◆ **SOURCE DOCUMENT**:
-*-

Paradigm shift in cybersecurity and the emergence of Enterprise Forensics — a chat with Binalyze’s founder

Mehmet Atici
Earlybird's view
Published in
8 min readFeb 4, 2022

We at Earlybird Digital East are excited to announce the $10m Seed round of Binalyze, the Enterprise Forensics platform which enables enterprises to respond to cyber threats faster and more effectively.

Since we led their pre-seed round in 2021, we feel proud to see Binalyze developing into a category leader in the Enterprise Forensics space, as well as witnessing our investment thesis materialize (which you can read in our earlier blog post).

Emre, Binalyze’s founder and CEO and an experienced cybersecurity veteran, is surely one of the main driving forces behind the company’s impressive performance so far. To mark this important milestone for the company, we sat down with Emre to talk about his personal journey and the future of Enterprise Forensics, an emerging new cybersecurity category.

Emre, let’s take it from the start. Tell us about your professional background and how you decided to found Binalyze.

-*-

◆ **THE PROBLEM**: According to the article on Binalyze, how large is the company's Seed round?

◆ **DATA**:
-*-

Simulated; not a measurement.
{"formula": "Rb3Ta(O2)4", "space_group": "I-42m", "property": "surface energy and band edges", "of": {"face": "(1 1 0)", "termination": "half a plane of Rb, with O at 0.46 Å beneath it as cut"}, "method": {"name": "r²SCAN on a slab, with HSE06 for the band edges that are marked so", "program": "dft", "known_error": "In our tests on ten faces, ionisation energies were on average 0.4 eV off in HSE06 and 0.8 in r²SCAN, and up to 1.1 and 1.7 too low (MgO), and seven faces' affinities 0.3 and 0.4 eV off on average, and up to 0.9 and 1.2; the surface energy is untested."}, "notes": ["The band edges are the crystal's own, and leave out the face's states in the gap.", "The cut leaves half of one plane on each side, and a face that ends in a whole plane can have very different values.", "The cut breaks 35.0 Rb–O (2.81 to 3.33 Å) bonds per nm², for the two new faces together.", "The slab is bare and stoichiometric. A learned potential (PET-OMat) chose its cut and starting positions, from which r²SCAN relaxed it, with its middle held. A reconstruction may have been missed.", "The values leave out spin–orbit coupling.", "The remaining notes are on the crystal's structure and ground state.", "In a wide-gap oxide of Ti, V, Nb, Ta, Mo or W, the gap in r²SCAN is typically 0 to 15% below the measured edge of absorption, by our tests."], "caution": "Some of these results are doubtful; see the notes after them.", "values": {"surface_energy_J_per_m2": 0.39, "ionisation_energy_eV": 4.04, "electron_affinity_eV": 0.12, "ionisation_energy_hse06_eV": 4.99, "electron_affinity_hse06_eV": -0.46, "filled_surface_states_above_valence_top_eV": 0.25, "tensile_surface_stress_averaged_over_directions_N_per_m": 0.2, "outer_atoms_move_out_from_slab_middle_A": {"Rb": -0.24}}, "structure": {"cell": {"a": 7.096, "c": 7.977}, "sites": [["Rb", "2a", 0, 0, 0], ["Rb", "4d", 0, 0.5, 0.25], ["Ta", "2b", 0, 0, 0.5], ["O", "8i", 0.135, 0.135, 0.3153], ["O", "8i", 0.2045, 0.2045, 0.4809]], "relaxed_in": "r²SCAN", "starting_structure": "a calculated one from the Materials Project", "slab": {"atoms": 96, "thickness_A": 20.1, "surface_cell": {"a": 7.98, "b": 10.04, "gamma": 90.0}}}, "ground_state": {"method": "r²SCAN", "program": "dft", "energy_above_hull_meV_per_atom": 96, "magnetic_order": "none"}, "notes_on_the_results": {"notes": ["Another cut of this face, which the learned potential puts about as low or lower, wasn't calculated to the end or failed a check."]}, "run_times": {"this_property": ["The learned potential PET-OMat, first guess at the structure, which DFT may not use (12 atoms): 11 s on 4 vCPUs (Intel Xeon).", "The learned potential PET-OMat, screening and relaxations of candidate slabs, 4 runs (at most 128 atoms): from 79 s (1 face) to 9.0 min (12 faces) on 16 vCPUs, summing to 17 min.", "r²SCAN single point, 2 runs (96 atoms, cell with vacuum): 5 s (6 k-points) and 13 s (40 k-points) on one H100 GPU.", "r²SCAN single point, 13 runs: from 10 s (12 atoms, 63 k-points) to 3.8 min (36 atoms, 64 k-points, cell with vacuum) on 4 vCPUs, summing to 14 min.", "r²SCAN single point, 2 runs: 34 s (12 atoms, 1,160 k-points) and 1.8 min (48 atoms, 81 k-points, cell with vacuum) on 16 vCPUs (AMD EPYC).", "r²SCAN relaxation in a fixed cell, 2 runs (72 atoms, 6 k-points, cell with vacuum): 33 s (5 steps) and 43 s (6 steps) on 16 vCPUs (AMD EPYC).", "r²SCAN relaxation in a fixed cell, 2 runs (cell with vacuum): 4 s (36 atoms, 36 k-points, 4 steps) and 4 s (48 atoms, 6 k-points, 5 steps) on one H100 GPU.", "r²SCAN relaxation in a fixed cell, 2 runs (36 atoms, 9 k-points, cell with vacuum): 36 s (5 steps) and 62 s (8 steps) on 4 vCPUs.", "r²SCAN relaxation in a fixed cell, 3 runs (cell with vacuum): from 26 s (60 atoms, 9 k-points, 5 steps) to 2.0 min (60 atoms, 36 k-points, 6 steps) on 16 vCPUs (Intel Xeon), summing to 3.9 min.", "r²SCAN single point, 6 runs (cell with vacuum): from 12 s (60 atoms, 9 k-points) to 1.7 min (60 atoms, 64 k-points) on 16 vCPUs, summing to 4.9 min.", "r²SCAN single point, 3 runs (cell with vacuum): from 35 s (36 atoms, 4 k-points) to 77 s (48 atoms, 4 k-points) on 4 vCPUs (Intel Xeon), summing to 2.9 min.", "r²SCAN single point with band energies, 3 runs (cell with vacuum): from 58 s (60 atoms, 9 k-points, bands at 16 k-points) to 1.9 min (96 atoms, 6 k-points, bands at 14 k-points) on 16 vCPUs (Intel Xeon), summing to 4.2 min.", "r²SCAN single point with band energies (12 atoms, 3×3×3 k-mesh, bands at 1 k-point): 11 s on 4 vCPUs (Intel Xeon).", "HSE06 single point with band energies, 2 runs (12 atoms, 3×3×3 k-mesh, bands at 1 k-point): 11 to 13 s each on 16 vCPUs.", "HSE06 single point, 4 runs (cell with vacuum): from 53 s (36 atoms, 4 k-points) to 3.0 min (36 atoms, 9 k-points) on 16 vCPUs (Intel Xeon), summing to 7.8 min.", "r²SCAN single point with band energies (12 atoms, 32 k-points, bands at 1 k-point): 4 s on 4 vCPUs (AMD EPYC 9R45).", "Together these used 12 vCPU-hours and 27 s of an H100.", "These runs were for 6 cuts of its faces together."]}}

-*-

◆ **SOLUTION TO THE EXERCISE**: $10m